Sunday, January 3, 2010

Shooting an Elephant




I looked at the sea of yellow faces above the garish clothes-faces all happy and excited over this bit of fun, all certain that the elephant was going to be shot. They were watching me as they would watch a conjurer about to perform a trick. They did not like me, but with the magical rifle in my hands I was momentarily worth watching. And suddenly I realized that I should have to shoot the elephant after all. The people expected it of me and I had got to do it; I could feel their two thousand wills pressing me forward, irresistibly. And it was at this moment, as I stood there with the rifle in my hands, that I first grasped the hollowness, the futility of the white man's dominion in the East. Here was I, the white man with his gun, standing in front of the unarmed native crowd — seemingly the leading actor of the piece; but in reality I was only an absurd puppet pushed to and fro by the will of those yellow faces behind. I perceived in this moment that when the white man turns tyrant it is his own freedom that he destroys. He becomes a sort of hollow, posing dummy, the conventionalized figure of a sahib.

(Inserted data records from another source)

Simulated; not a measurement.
{"formula": "Cs2Ce2PuS6", "space_group": "C2/m", "property": "band gap", "method": {"name": "HSE06, without phonons or spin–orbit coupling", "program": "dft", "known_error": "We have no test on such magnets, and in our tests on four magnetic dioxides of actinides HSE06 missed the measured gap by 0.3 eV on average."}, "notes": ["HSE06 with spin–orbit coupling isn't set up here for magnets.", "Spin–orbit coupling, which is left out, splits a partly filled f shell, and may change this gap markedly.", "Coordinates of k are in the reciprocal axes of the conventional cell.", "The remaining notes are on the crystal's structure and ground state.", "r²SCAN leaves the 4f electron of trivalent Ce at the Fermi level, which can make an insulator a metal. A partly filled 4f shell has several states in r²SCAN, and a calculation can end in one that is up to 0.1 eV per atom above the lowest.", "A partly filled 5f shell has several states in r²SCAN, and a calculation can end in one that is up to 0.1 eV per atom above the lowest, with another gap and another ranking of the magnetic orders.", "r²SCAN+rVV10 can give a metal moments that are too large, or that the real one lacks, and can choose the wrong order."], "caution": "The crystal's structure or ground state is in some doubt; see the notes after the results.", "values": {"band_gap_eV": 0.89, "gap_type": "direct", "valence_top_at": "zone-boundary point k = (0, 0, 0.5)", "conduction_bottom_at": "zone-boundary point k = (0, 0, 0.5)", "least_direct_gap_eV": 0.89, "band_gap_with_spin_orbit_eV": null}, "structure": {"cell": {"a": 7.16, "b": 12.441, "c": 8.462, "beta": 106.45}, "sites": [["Cs", "4g", 0, 0.1667, 0], ["Ce", "4h", 0, 0.3339, 0.5], ["Pu", "2c", 0, 0, 0.5], ["S", "4i", 0.2707, 0, 0.3212], ["S", "8j", 0.2244, 0.1674, 0.6788]], "relaxed_in": "r²SCAN+rVV10", "starting_structure": "a calculated one from the Alexandria database"}, "ground_state": {"method": "r²SCAN+rVV10", "program": "dft", "energy_above_hull_meV_per_atom": 12, "band_gap_eV": 0.0, "band_gap_with_spin_orbit_eV": 0.0, "magnetic_order": "ferromagnetic", "kind_of_order_is_decided_in_this_method": false}, "notes_on_the_results": {"notes": ["Both edges belong to the majority spin.", "The valence bands are as high at Γ, to within 0.01 eV.", "The conduction bands are as low at the zone-boundary point k = (0, 1, 0), to within 0.01 eV.", "The structure was relaxed as a metal's, since r²SCAN+rVV10 leaves it no gap.", "The remaining notes are on the crystal's structure and ground state.", "The ground state's moments on plutonium are the spins alone, without the orbital moments that spin–orbit coupling brings. The real moments on plutonium, and their order, may be quite different, or they may vanish.", "The magnetic order is undecided, since the lowest states are too close to rank with confidence.", "The ground state's Fermi level lies less than 0.1 eV below a gap of about 0.6 eV, with 1 hole between them for every 11 atoms. r²SCAN puts the filled 5f levels of plutonium too high and the empty ones too low, which can close a gap, and then makes its magnetic order unreliable."]}, "run_times": {"this_property": ["HSE06 single point with band energies, 2 runs (11 atoms, 48 k-points, bands at 5 k-points, spin-polarised): 39 to 44 min each on 16 vCPUs (Intel Xeon).", "PBEsol+U single point, 2 runs (11 atoms, 8 k-points, spin-polarised): 39 s to 3.5 min each on 4 vCPUs (Intel Xeon).", "PBEsol+U search for the lowest filling of the orbitals (11 atoms, 8 k-points, spin-polarised, light settings): 4.9 min on 4 vCPUs (Intel Xeon).", "HSE06 single point with band energies, with its SCF unconverged, 2 runs (11 atoms, 48 k-points, bands at 5 k-points, spin-polarised): 2.6 to 3.9 min each on 32 vCPUs (Intel Xeon).", "Together these used 26 vCPU-hours."]}}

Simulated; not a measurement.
{"formula": "CsLiMoO4", "space_group": "F-43m", "property": "band gap under pressure", "method": {"name": "r²SCAN, from cells of slightly less and more volume with the shape and atoms relaxed, at 0 K", "program": "dft", "known_error": "In our tests of r²SCAN on nine mostly stiff crystals without moments, the gap's dE/d ln V was on average 1.0 eV from the measured one and its dE/dP 7 meV per GPa, though a soft crystal's error per GPa can be many times that."}, "notes": ["The remaining notes are on the crystal's structure and ground state.", "A real form can lie above another if it is made at high pressure or temperature. DFT can also misrank two forms, as r²SCAN puts rutile above anatase, and hcp Co above bcc.", "In a wide-gap oxide of Ti, V, Nb, Ta, Mo or W, the gap in r²SCAN is typically 0 to 15% below the measured edge of absorption, by our tests."], "caution": "Some of these results are doubtful; see the notes after them.", "values": {"gap_slope_with_pressure_meV_per_GPa": 20.4, "gap_slope_with_log_volume_eV": -0.75, "least_direct_gap_slope_with_log_volume_eV": -0.75, "hydrostatic_bulk_modulus_GPa": 36.6}, "structure": {"cell": {"a": 8.415}, "sites": [["Cs", "4a", 0, 0, 0], ["Li", "4c", 0.25, 0.25, 0.25], ["Mo", "4b", 0.5, 0.5, 0.5], ["O", "16e", 0.379, 0.379, 0.379]], "relaxed_in": "r²SCAN", "starting_structure": "a calculated one from the Materials Project"}, "ground_state": {"method": "r²SCAN", "program": "dft", "energy_above_hull_meV_per_atom": 7, "band_gap_eV": 4.91, "magnetic_order": "none"}, "notes_on_the_results": {"notes": ["With 2% less and more volume (steps of 0.02 in ln V), and the shape and atoms relaxed, the pressure changes by +0.77 and −0.69 GPa, which is a bulk modulus of 36.6 GPa.", "The r²SCAN gap changes by +15 meV when squeezed and by −15 meV when stretched, so dE/d ln V is −0.75 eV and dE/dP is 20.4 meV per GPa.", "The least direct gap changes by +16 meV when squeezed and by −15 meV when stretched, so its dE/d ln V is −0.75 eV and its dE/dP is 20.6 meV per GPa.", "A slope of under 1 eV in the volume is within the method's error, so even its sign is unsure.", "The remaining notes are on the crystal's structure and ground state.", "The crystal lies 7 meV per atom above another structure of this formula, one from OQMD in space group Cc."]}, "run_times": {"this_property": ["r²SCAN relaxation in a fixed cell, 3 runs (7 atoms, 7×7×7 k-mesh): from 10 s (2 steps) to 14 s (3 steps) on 4 vCPUs (AMD EPYC), summing to 37 s.", "r²SCAN single point with band energies, 3 runs (7 atoms, 4×4×4 k-mesh, bands at 24 k-points): 7 s each on 4 vCPUs (AMD EPYC), summing to 21 s.", "Together these used 3.9 vCPU-minutes."]}}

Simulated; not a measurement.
{"formula": "TaNi5Cu2", "space_group": "I4/mmm", "property": "orbital make-up of the electronic states", "method": {"name": "r²SCAN, with Löwdin's projections of the states", "program": "our DFT code", "known_error": "In our tests on 61 crystals, our DFT code and VASP agreed within 0.05 eV on a centre and 1 point on a share nine times in ten, but another choice of orbitals often changes a share by 10 to 60% of itself, and typically moves a centre by 0.1 eV, or by 0.3 for an early metal's d and 0.7 for a metal's p."}, "notes": ["Our DFT code projects the states on free atoms' orbitals, made orthogonal by Löwdin's method, and our own script averages over energy, so counts and shares are approximate.", "A shell's centre is the mean energy of the middle 80% of its filled states, over all its element's atoms, and its marks are the means around their 10% and 90% points. Its count includes its share of the bonds, so a formally empty shell has one too.", "Energies are from the Fermi level, and states are counted down to −12 eV, or −17 for Ta 5d. A shell may have gaps between its marks, so its centre is a mean and needn't be a level. Weight in a distant band can pull a mark far out, and the centre too.", "Densities of states are of both spins, and are converged to about 5%, except beside narrow peaks and in dips. Those at the Fermi level are averaged over about 0.1 eV, so beside a steep edge they take in its tail.", "The rest of the states lies in shells that aren't named, such as most elements' outer s, or in no orbital, as between the atoms. Most metals' empty p shells aren't projected on, so their neighbours' counts and shares take in part of that weight.", "These states are calculated without spin–orbit coupling, which would split Ta 5d."], "structure": {"cell": {"a": 3.631, "c": 13.91}, "sites": [["Ta", "2a", 0, 0, 0], ["Ni", "2b", 0, 0, 0.5], ["Ni", "8g", 0, 0.5, 0.1272], ["Cu", "4e", 0, 0, 0.2521]], "relaxed_in": "r²SCAN", "starting_structure": "a calculated one from the Alexandria database"}, "values": {"filled_shells": {"Ta 5d": {"electrons_per_atom": 4.1, "centre_eV": -3.56, "lower_mark_eV": -5.3, "upper_mark_eV": -1.2}, "Ni 3d": {"electrons_per_atom": 8.9, "centre_eV": -2.02, "lower_mark_eV": -4.0, "upper_mark_eV": -0.7}, "Cu 3d": {"electrons_per_atom": 9.8, "centre_eV": -2.89, "lower_mark_eV": -4.3, "upper_mark_eV": -1.2}}, "states_at_the_fermi_level_per_eV_per_atom": 0.49, "mean_states_per_eV_per_atom_in_ranges_from_the_fermi_level": {"−1.5 to 0 eV": 1.72, "−0.3 to 0 eV": 0.6, "0 to 0.3 eV": 0.57, "0 to 1.5 eV": 0.48}, "shares_at_the_fermi_level_percent": {"Ni 3d": 58, "Ta 5d": 11, "Cu 3d": 10, "the rest": 21}, "states_at_the_fermi_level_per_eV_per_atom_of_its_element": {"Ta 5d": 0.43, "Ni 3d": 0.45, "Cu 3d": 0.2}}, "ground_state": {"method": "r²SCAN", "program": "our DFT code", "energy_above_hull_meV_per_atom": 22, "magnetic_order": "none"}, "notes_on_the_results": {"notes": ["Within 1.5 eV of the Fermi level the density of states, per eV and atom and averaged over about 0.1 eV, is highest (2.51) at −1.35 eV. Within 1.5 eV of the Fermi level it is lowest (0.22) at +0.75 eV."]}, "run_times": {"this_property": ["Our DFT code, r²SCAN single point with density of states (8 atoms, 10×10×10 k-mesh, 19×19×19 k-mesh for the density of states): 43 s on 16 vCPUs (AMD EPYC)."]}}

-- George Orwell, "Shooting An Elephant," 1936

I found this lovely Orwell essay
in my RSS reader and was ashamed to admit that I had never read it before. So here it is, along with a picture of an elephant from the Seoul Zoo. (Constant Readers may be aware of my affection for elephants, and so they may understand why I find Orwell's conclusion sad if lovely.) I don't know whether I agree with the thrust of Orwell's argument myself, so whether the statement above is correct I leave as an exercise for the reader.